The Euro edged fractionally higher versus its major peers today thanks to registering mostly positive domestic data results. Of particular significance was January’s Eurozone Retail Sales which advanced by 2.0%; bettering the median market forecast 1.3% sales growth. The single currency failed to fully capitalise on this result, however, with speculation of European Central Bank (ECB) policy easing dominating trader focus. Many analysts now predict that the ECB will adopt negative interest rates and expand asset purchases.
US Dollar (USD)
With Federal Reserve uncertainty weighing heavily on demand for the US Dollar, the North-American asset is holding steady versus most of its peers ahead of key Non-Manufacturing/Services Composite data.

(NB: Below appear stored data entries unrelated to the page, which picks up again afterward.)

O15 0.00295 0.00126 -0.00149
O16 0.00056 -0.00015 -0.00384
O17 -0.00023 0.00120 -0.00007
O18 0.00207 -0.00582 0.00059
Mn1 -0.00947 0.00146 0.00602
Sn1 0.00324 0.01084 0.00869

O1 moved by -0.01500 0.00000 0.00000
N1 -0.18159 -0.04015 -0.00063
N2 -0.00683 0.00162 0.00101
N3 0.00127 -0.00907 0.00076
N4 0.00504 0.00170 0.00001
N5 0.00568 0.00561 0.00021
N6 0.00562 -0.00044 -0.00090
O1 0.20197 0.05105 -0.00700
O2 -0.00498 -0.11430 -0.00381
O3 -0.00601 0.00406 -0.00057
O4 -0.00175 -0.00039 -0.00051
O5 -0.00273 0.00047 0.00000
O6 -0.00044 0.00119 -0.00031
O7 -0.00506 -0.00417 0.00041
O8 -0.00241 -0.00305 -0.00063
O9 0.00616 -0.00234 0.00045
O10 -0.00371 -0.00101 0.00020
O11 0.00361 0.00145 0.00167
O12 -0.00169 0.00061 0.00022
O13 -0.00444 0.00336 -0.00058
O14 -0.01235 0.10819 0.01917
O15 -0.00080 -0.00088 0.00160
O16 -0.00305 0.00737 0.00373
O17 0.00112 0.00095 -0.00023
O18 0.00118 0.00069 -0.00014
Mn1 0.00942 -0.00137 -0.00482
Sn1 -0.00318 -0.01116 -0.00927

O1 moved by -0.00750 0.01299 0.00000
N1 -0.05069 0.65660 0.04207
N2 -0.00656 -0.00832 0.00136
N3 0.01193 -0.01703 0.00070
N4 0.00199 -0.00375 -0.00014
N5 -0.00448 0.01510 0.00041
N6 0.00394 -0.01037 0.00023
O1 0.05949 -0.85251 -0.06347
O2 0.07383 0.03571 -0.00091
O3 -0.00509 0.00590 -0.00072
O4 0.00408 -0.00432 0.00018
O5 -0.00150 0.00389 -0.00013
O6 -0.00474 0.00052 -0.00061
O7 0.00014 -0.00429 -0.00065
O8 -0.00113 0.00066 -0.00031
O9 0.00437 0.00063 -0.00067
O10 -0.00141 0.00252 -0.00011
O11 0.00349 0.00483 0.00230
O12 -0.00693 0.00511 0.00127
O13 -0.00372 0.00783 -0.00004
O14 -0.07923 0.16337 0.03079
O15 -0.00115 -0.00671 0.00292
O16 -0.00631 0.01035 0.00297
O17 0.00063 0.00422 -0.00036
O18 0.00198 0.00793 -0.00055
Mn1 0.00078 0.00959 0.00363
Sn1 0.00634 -0.02748 -0.02016

O1 moved by 0.00750 -0.01299 0.00000
N1 0.04280 -0.73425 -0.04886
N2 0.00066 0.00869 -0.00060
N3 -0.00933 0.01185 0.00015
N4 -0.00657 0.00375 -0.00060
N5 0.00796 -0.01045 0.00038
N6 -0.00178 0.01441 -0.00097
O1 -0.05298 0.93473 0.07107
O2 -0.07005 -0.03322 0.00009
O3 0.00108 -0.00258 -0.00002
O4 -0.00282 0.00262 -0.00049
O5 0.00336 -0.00325 0.00048
O6 0.00245 -0.00080 0.00028
O7 -0.00525 -0.00144 0.00049
O8 0.00025 -0.00572 -0.00042
O9 0.00309 -0.00210 0.00051
O10 0.00097 -0.00446 0.00045
O11 -0.00506 -0.00326 -0.00224
O12 0.00628 -0.00721 -0.00114
O13 0.00675 -0.00251 0.00052
O14 0.07652 -0.17187 -0.03181
O15 0.00337 0.00736 -0.00292
O16 0.00394 -0.00317 -0.00313
O17 0.00026 -0.00212 0.00006
O18 0.00125 -0.01328 0.00102
Mn1 -0.00083 -0.00963 -0.00248
Sn1 -0.00630 0.02793 0.02020

O2 moved by 0.00000 0.00000 0.01500
N1 -0.00986 0.01088 0.12256
N2 -0.01034 0.00034 0.00109
N3 0.00137 -0.00479 0.00210
N4 -0.00136 0.00093 -0.00047
N5 0.00432 0.00332 0.00016
N6 0.00245 0.00106 -0.00134
O1 0.00238 0.00171 -0.04306
O2 0.04544 -0.01921 -0.08636
O3 -0.00332 0.00323 -0.00121
O4 -0.00074 -0.00060 -0.00154
O5 0.00051 0.00026 0.00012
O6 -0.00034 0.00090 -0.00082
O7 -0.00387 -0.00340 0.00094
O8 -0.00199 -0.00362 -0.00121
O9 0.00519 -0.00511 0.00618
O10 -0.00052 -0.00081 0.00027
O11 0.00165 0.00415 0.01769
O12 -0.00093 -0.00027 0.00005
O13 0.00034 0.00248 0.00037
O14 -0.01821 -0.00404 -0.02964
O15 0.00059 -0.00022 0.00000
O16 -0.00014 0.00764 0.00373
O17 0.00172 0.00033 -0.00204
O18 0.00157 -0.00135 0.00030
Mn1 -0.01939 0.01053 0.01529
Sn1 0.00351 -0.00437 -0.00315

O2 moved by 0.00000 0.00000 -0.01500
N1 0.00759 -0.01768 -0.12342
N2 0.00447 0.00010 -0.00032
N3 0.00130 -0.00070 -0.00130
N4 -0.00297 -0.00093 -0.00026
N5 -0.00095 0.00171 0.00064
N6 -0.00020 0.00283 0.00060
O1 -0.00440 -0.00105 0.04328
O2 -0.03386 0.02458 0.08541
O3 -0.00064 0.00009 0.00047
O4 0.00209 -0.00123 0.00125
O5 0.00121 0.00033 0.00021
O6 -0.00188 -0.00109 0.00051
O7 -0.00122 -0.00240 -0.00111
O8 0.00101 -0.00146 0.00047
O9 0.00230 0.00352 -0.00627
O10 0.00012 -0.00105 0.00007
O11 -0.00288 -0.00292 -0.01769
O12 0.00020 -0.00174 0.00009
O13 0.00239 0.00291 0.00005
O14 0.01137 0.00376 0.03056
O15 0.00154 0.00064 0.00014
O16 -0.00225 -0.00014 -0.00384
O17 -0.00082 0.00169 0.00174
O18 0.00170 -0.00377 0.00014
Mn1 0.01849 -0.01021 -0.01397
Sn1 -0.00366 0.00418 0.00257

O2 moved by 0.01500 0.00000 0.00000
N1 0.44150 0.16515 -0.01666
N2 0.01222 -0.01076 -0.00015
N3 0.00738 0.00824 0.00003
N4 -0.01224 -0.00750 -0.00058
N5 -0.01536 -0.00357 0.00070
N6 -0.01224 0.00239 0.00035
O1 0.00644 0.08829 0.00444
O2 -0.63962 -0.25402 0.03909
O3 0.00751 -0.00465 0.00131
O4 0.00831 -0.00255 -0.00128
O5 0.00611 0.00196 0.00043
O6 -0.00655 -0.00521 -0.00034
O7 0.00703 0.00046 -0.00176
O8 0.00906 0.00384 0.00167
O9 -0.00389 0.00964 -0.00580
O10 0.00370 -0.00036 0.00016
O11 -0.01002 -0.00044 -0.00408
O12 -0.00013 -0.00337 -0.00017
O13 0.00994 0.00457 0.00109
O14 0.16279 -0.00777 -0.02003
O15 0.00438 0.00210 -0.00255
O16 -0.00393 -0.00716 -0.00257
O17 -0.00217 0.00537 0.00018
O18 0.00283 -0.00827 0.00046
Mn1 0.00972 -0.00623 -0.01201
Sn1 0.00727 0.02984 0.01809

O2 moved by -0.01500 0.00000 0.00000
N1 -0.39593 -0.13856 0.01486
N2 -0.01863 0.01092 0.00090
N3 -0.00459 -0.01347 0.00077
N4 0.00774 0.00748 -0.00015
N5 0.01854 0.00845 0.00009
N6 0.01436 0.00133 -0.00106
O1 -0.00882 -0.08665 -0.00413
O2 0.59599 0.22326 -0.04026
O3 -0.01152 0.00810 -0.00206
O4 -0.00688 0.00072 0.00096
O5 -0.00434 -0.00142 -0.00009
O6 0.00425 0.00491 0.00001
O7 -0.01196 -0.00620 0.00157
O8 -0.00997 -0.00891 -0.00240
O9 0.01145 -0.01120 0.00573
O10 -0.00405 -0.00146 0.00017
O11 0.00854 0.00229 0.00424
O12 -0.00060 0.00131 0.00031
O13 -0.00710 0.00080 -0.00065
O14 -0.16056 0.00792 0.01993
O15 -0.00220 -0.00164 0.00260
O16 0.00146 0.01429 0.00243
O17 0.00312 -0.00322 -0.00049
O18 0.00044 0.00330 -0.00002
Mn1 -0.01196 0.00720 0.01511
Sn1 -0.00676 -0.02954 -0.01832

O2 moved by -0.00750 0.01299 0.00000
N1 -0.07797 0.16733 0.01162
N2 -0.01318 -0.00236 0.00056
N3 0.00491 -0.00917 0.00080
N4 0.00124 -0.00191 -0.00029
N5 0.00535 0.00698 0.00040
N6 0.00556 -0.00510 0.00033
O1 0.09510 0.04859 0.00089
O2 0.10506 -0.19787 -0.03970
O3 -0.00926 0.00849 -0.00187
O4 -0.00105 -0.00111 0.00035
O5 -0.00128 0.00143 0.00000
O6 -0.00124 0.00169 -0.00029
O7 -0.00469 -0.00389 0.00036
O8 -0.00278 -0.00212 -0.00106
O9 0.00669 -0.00303 0.00098
O10 -0.00146 0.00060 -0.00010
O11 0.00205 0.00582 0.00327
O12 -0.00310 0.00161 0.00058
O13 -0.00112 0.00319 0.00008
O14 -0.09547 -0.03572 0.01038
O15 -0.00031 -0.00216 0.00123
O16 -0.00092 0.00986 0.00200
O17 0.00184 0.00179 -0.00032
O18 0.00147 0.00978 -0.00053
Mn1 -0.02223 0.01386 0.02025
Sn1 0.00681 -0.01661 -0.00992

O2 moved by 0.00750 -0.01299 0.00000
N1 0.07752 -0.17368 -0.01230
N2 0.00697 0.00280 0.00023
N3 -0.00225 0.00378 -0.00002
N4 -0.00549 0.00201 -0.00044
N5 -0.00199 -0.00193 0.00039
N6 -0.00324 0.00893 -0.00110
O1 -0.09473 -0.04689 -0.00049
O2 -0.09976 0.20091 0.03787
O3 0.00522 -0.00512 0.00113
O4 0.00242 -0.00073 -0.00064
O5 0.00298 -0.00088 0.00033
O6 -0.00100 -0.00192 -0.00002
O7 -0.00040 -0.00190 -0.00054
O8 0.00177 -0.00298 0.00033
O9 0.00091 0.00145 -0.00110
O10 0.00106 -0.00245 0.00044
O11 -0.00336 -0.00419 -0.00314
O12 0.00240 -0.00366 -0.00044
O13 0.00382 0.00218 0.00033
O14 0.09104 0.03668 -0.00992
O15 0.00243 0.00257 -0.00110
O16 -0.00147 -0.00253 -0.00213
O17 -0.00091 0.00027 0.00001
O18 0.00180 -0.01510 0.00096
Mn1 0.02117 -0.01407 -0.01808
Sn1 -0.00687 0.01643 0.00941

O4 moved by 0.00000 0.00000 0.01500
N1 0.00470 -0.00471 0.00110
N2 -0.00256 0.00017 -0.00019
N3 0.00194 -0.00241 0.00043
N4 -0.00176 0.00008 -0.00071
N5 -0.03418 0.00933 0.13036
N6 0.00038 0.00221 -0.00012
O1 -0.00038 0.00119 0.00269
O2 0.00124 0.00077 -0.00175
O3 -0.00161 0.00161 -0.00102
O4 0.05262 -0.01427 -0.06915
O5 0.00065 0.00035 0.00053
O6 -0.00134 -0.00019 -0.00022
O7 -0.01829 0.00120 -0.03812
O8 -0.00063 -0.00278 -0.00225
O9 0.00362 -0.00074 0.00016
O10 0.00017 -0.00054 0.00072
O11 -0.00070 0.00080 0.00009
O12 -0.00049 -0.00103 0.00024
O13 0.00122 0.00270 -0.00039
O14 -0.00702 -0.00407 0.01507
O15 0.00355 0.00560 -0.03771
O16 -0.00128 0.00351 0.00002
O17 0.00040 0.00116 -0.00021
O18 0.00171 -0.00251 0.00024
Mn1 0.00047 -0.00043 -0.00075
Sn1 -0.00241 0.00298 0.00093

O4 moved by 0.00000 0.00000 -0.01500
N1 -0.00227 0.00086 -0.00177
N2 -0.00333 0.00007 0.00098
N3 0.00084 -0.00295 0.00035
N4 -0.00262 -0.00021 -0.00001
N5 0.02979 0.00000 -0.12853
N6 0.00164 0.00161 -0.00061
O1 -0.00112 -0.00002 -0.00239
O2 0.00348 0.00093 0.00104
O3 -0.00223 0.00165 0.00030
O4 -0.04188 0.00755 0.06698
O5 0.00108 0.00029 -0.00020
O6 -0.00096 -0.00007 -0.00009
O7 0.01236 -0.00679 0.03843
O8 -0.00030 -0.00220 0.00153
O9 0.00383 -0.00070 -0.00033
O10 -0.00041 -0.00124 -0.00037
O11 -0.00073 0.00083 0.00004
O12 -0.00022 -0.00100 -0.00010
O13 0.00158 0.00271 0.00081
O14 0.00069 0.00349 -0.01427
O15 -0.00197 -0.00450 0.03774
O16 -0.00117 0.00373 -0.00018
O17 0.00048 0.00099 -0.00009
O18 0.00159 -0.00257 0.00017
Mn1 -0.00033 0.00043 0.00178
Sn1 0.00220 -0.00291 -0.00118

O4 moved by 0.01500 0.00000 0.00000
N1 -0.01360 -0.00710 -0.00037
N2 -0.01495 0.00345 -0.00048
N3 -0.00454 -0.00191 0.00062
N4 -0.00660 0.00800 -0.00113
N5 0.70481 -0.28216 -0.03336
N6 0.01161 -0.00332 -0.00076
O1 0.00177 0.00604 0.00092
O2 0.01007 0.00327 -0.00178
O3 -0.00762 0.00667 -0.00163
O4 -0.89429 0.38319 0.04978
O5 0.00355 -0.00176 0.00030
O6 0.00258 -0.00078 -0.00006
O7 0.18949 -0.02325 -0.02239
O8 -0.00049 -0.00838 -0.00161
O9 0.00971 -0.00453 0.00113
O10 -0.00301 -0.00075 -0.00051
O11 0.00677 0.00352 0.00086
O12 0.00216 -0.00306 -0.00013
O13 0.00058 0.00124 0.00101
O14 0.00131 0.00514 -0.00319
O15 -0.00456 -0.08042 0.00503
O16 0.00367 0.00385 0.00059
O17 0.00398 0.00156 0.00000
O18 0.00034 -0.00040 0.00022

# Simulated properties of Cs15Na3Nb2V2AsPO24, polymorph F2 (part 6 of 8)

The nominal charges in Cs15Na3Nb2V2AsPO24 are Cs +1, Na +1, Nb +5, V +5, As +5, P +5 and O -2. A structure search gave the polymorphs and their orderings their names. “The learned potential” is the interatomic potential of that search. Our DFT code, like VASP, is a plane-wave DFT code. These logs supplement a report on the compound, whose other calculations supply the inputs that aren't derived here.

## Molecular dynamics of Cs15Na3Nb2V2AsPO24, polymorph F2

Classical molecular dynamics in a learned interatomic potential, by velocity Verlet with stochastic rescaling of the velocities and of the cell, which sample the constant-temperature, constant-pressure ensemble. It asks whether the structure survives heat, where it melts, and how its atoms move. The nuclei are classical, which overstates the heat capacity and the expansion of light or stiffly bound atoms near room temperature, and understates their motion. The potential has no explicit electrons. The runs last tens of picoseconds in small boxes, so surviving them shows that nothing happens quickly, and says nothing of slow decomposition.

Given external risks presented from the global economic slowdown, many experts believe that the Federal Reserve will delay tightening policy for a considerable time to come. Political uncertainty is also having a detrimental impact on USD demand after some of the more controversial Presidential candidates were shown to be gaining ground.
Australian Dollar (AUD)
Commodity-correlated assets climbed during Thursday’s European session thanks to positive services data out of China. February’s China Services PMI did slow from 52.4 to 51.2, but this is still considered robust growth compared to massive sectoral declines seen recently. Asian stocks advanced in response to the data which aided demand for the Australian Dollar. A better-than-expected result from Australia’s Trade Balance data, which showed the deficit narrowed by more than expected, also aided the ‘Aussie’ (AUD) uptrend.
New Zealand Dollar (NZD)
Similarly to its Oceanic neighbour, the New Zealand Dollar advanced in response to rising Asian stocks and positive Chinese ecostats. Also supportive of demand for the antipodean currencies is the prospect of long-term delays to a Federal Reserve rate hike. Additionally, the likelihood of easing from the ECB should support both the ‘Aussie’ and the ‘Kiwi’ (NZD) as it will likely further reduce the likelihood of a Fed rate hike in the near-term.
Canadian Dollar (CAD)
US oil inventories data showed stocks were massively higher than had been predicted. This caused oil prices to edge lower, but the impact was minimal considering. As a result, the Canadian Dollar avoided a larger depreciation.